The gold sector fell about 1.2 per cent as December bullion shed early gains following the release of the positive jobs and economic growth data, falling $11.80 to US$1,313 an ounce. Barrick Gold Corp. (TSX:ABX) gave back 72 cents or 4.06 per cent to C$17.

The telecom sector was down 1.2 per cent with Rogers Communications (TSX:RCI.B) down 85 cents to $41.04.

Financials also weighed, down 0.75 per cent as Scotiabank (TSX:BNS) lost 76 cents to $58.01.

Intact Financial Corp. (TSX:IFC) exceeded analyst estimates following several recent catastrophes that will result in millions of dollars of payouts by the insurance company. The company had 89 cents per share of net operating income, down from $1.35 a year earlier but 16 cents a share better than anticipated and its shares ran up $1.67 to $60.41.

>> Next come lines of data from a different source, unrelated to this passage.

Estimates for ideal, clean interfaces

I4/mcm Cr5B3(101) on Cmcm YGe(001) | ML-estimated r2SCAN+rVV10 | W_sep 3.04 J m⁻²
AlGaAs2(001) [zincblende (100)] deposited on InP(100) | ML-estimated r2SCAN+rVV10 | W_sep 1.8 J m⁻²
Mo3B2(110) deposited on Cs2GeF6(110) | ML-estimated r2SCAN+rVV10 (remark: this method failed a lab check: work of separation) | W_sep 0.75 J m⁻²
P63/mmc Ti2AlC(0001) on Cmcm ZrGe2(010) | ML-estimated r2SCAN+rVV10 | W_sep 4.92 J m⁻²
InBi(102) deposited on ScAl3(111) | ML-estimated r2SCAN+rVV10 | W_sep 1.05 J m⁻²
Ta2Se3(10-1) deposited on W5Si3(100) | ML-estimated r2SCAN+rVV10 | W_sep 1.39 J m⁻²
Pt2B(0001) deposited on Na3Sb(0001) | ML-estimated r2SCAN+rVV10 (remark: this method failed a lab check: work of separation) | W_sep 1.61 J m⁻²
Cu15Si4(110) deposited on RbBr(110) | ML-estimated r2SCAN+rVV10 (remark: this method failed a lab check: work of separation) | W_sep 0.62 J m⁻²
I41/amd WB(001) on I4/mcm KInTe2(211) | ML-estimated r2SCAN+rVV10 (remark: this method failed a lab check: work of separation) | W_sep 0.95 J m⁻²
TaSi2(0001) deposited on hexagonal NbN(10-10) | ML-estimated r2SCAN+rVV10 | W_sep 2.84 J m⁻²
Lu(10-11) deposited on CaCrO4(100) | ML-estimated r2SCAN+rVV10 (remark: this method failed a lab check: work of separation) | W_sep 3.84 J m⁻²
RhSi(110) deposited on trigonal Si3N4(10-10) | ML-estimated r2SCAN+rVV10 (remark: this method failed a lab check: work of separation) | W_sep 1.96 J m⁻²
AgMg(110) in contact with C(0001) (graphite type) | ML-estimated r2SCAN+rVV10 (remark: this method failed its lab check) | W_sep 0.36 J m⁻²
Hf5Si3(10-10) deposited on CoPt(101) | ML-estimated r2SCAN+rVV10 | W_sep 4.52 J m⁻²
Sr(111) in contact with Re-terminated rhenium diboride-structured ReB2(0001) | ML-estimated r2SCAN+rVV10 (remark: this method has passed no lab check, and failed one on pairs that react) | W_sep 2.03 J m⁻²
Be(0001) on Ta2O5(100) (B-type pentoxide structure) | ML-estimated r2SCAN+rVV10 (remark: this method failed a lab check: a work of adhesion's change between two substrates) | W_sep 0.81 J m⁻²
Na2Se(110) deposited on Te3SeO8(001) | ML-estimated r2SCAN+rVV10 | W_sep 0.43 J m⁻²
R-3m NaN3(01-12) on P-4m2 Si3Ge(210) [diamond structure (310)] | ML-estimated r2SCAN+rVV10 | W_sep 0.74 J m⁻²
Sc5Ge3(10-11) deposited on Ni2Ge(101) | ML-estimated r2SCAN+rVV10 | W_sep 2.92 J m⁻²
Im-3m Nb(100) on R32 Ni3Se2(01-12) | ML-estimated r2SCAN+rVV10 | W_sep 3.72 J m⁻²
ZrTe5(021) deposited on BaSb2O6(10-11) | ML-estimated r2SCAN+rVV10 (remark: this method failed a lab check: work of separation) | W_sep 0.22 J m⁻²
YSb(100) deposited on AgScO2(01-12) | ML-estimated r2SCAN+rVV10 (remark: this method failed a lab check: work of separation) | W_sep 1.15 J m⁻²
Cmcm YSi(111) on Cm InGa3N4(010) [wurtzite (11-20)] | ML-estimated r2SCAN+rVV10 (remark: this method failed a lab check: work of separation) | W_sep 1.88 J m⁻²
P21/c MoO2(010) on Pm-3n V3Si(100) | ML-estimated r2SCAN+rVV10 | W_sep 3.08 J m⁻²
TiSi2(010) [Cmcm] deposited on Hf3Si2(100) | ML-estimated r2SCAN+rVV10 | W_sep 4.26 J m⁻²
P-3m1 PtTe2(0001) on P21/c Co2Al9(011) | ML-estimated r2SCAN+rVV10 | W_sep 1.02 J m⁻²
MgSiN2(100) deposited on SiO2(001) [I-42d] | ML-estimated r2SCAN+rVV10 | W_sep 2.47 J m⁻²
LaZn5(11-21) deposited on TaB(010) | ML-estimated r2SCAN+rVV10 | W_sep 3.58 J m⁻²
I41md NbAs(101) on P63mc CdS(10-10) | ML-estimated r2SCAN+rVV10 (remark: this method failed a lab check: work of separation) | W_sep 1.19 J m⁻²
Fe2B(101) deposited on SrTl(100) | ML-estimated r2SCAN+rVV10 | W_sep 2.27 J m⁻²
Pb2ZrTiO6(110) [perovskite (100)] deposited on Rb2Se(110) | ML-estimated r2SCAN+rVV10 | W_sep 0.85 J m⁻²
LaPt2(111) deposited on Si2N2O(100) | ML-estimated r2SCAN+rVV10 (remark: this method failed a lab check: work of separation) | W_sep 3.97 J m⁻²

The energy sector was slightly lower as the strong U.S. GDP showing helped push the September crude contract in New York up $1.95 to US$105.03 a barrel even as U.S. inventories increased by 400,000 barrels last week. Analysts had looked for a three-million-barrel decline.

But inventories have declined 30 million barrels over the past month.

Talisman Energy (TSX:TLM) reported a $27 million loss from operations, or three cents per share, in the quarter, down from a year earlier profit of $71 million or seven cents per share. Analysts polled by Thomson Reuters had recently lowered their estimates for Talisman to less than a cent per share of adjusted earnings.

Talisman also revised its 2013 production guidance to the lower end of estimates and its shares fell 30 cents to $11.64.

The information technology sector led TSX gainers, up 3.9 per cent as CGI Group Inc. (TSX:GIB.A) posted a profit of $178.2 million or 56 cents per share for the third quarter, up from $87.2 billion or 33 cents per share last year. Revenue was up to $2.57 billion from $1.06 billion and its shares jumped $3.17 or 9.8 per cent to $35.50.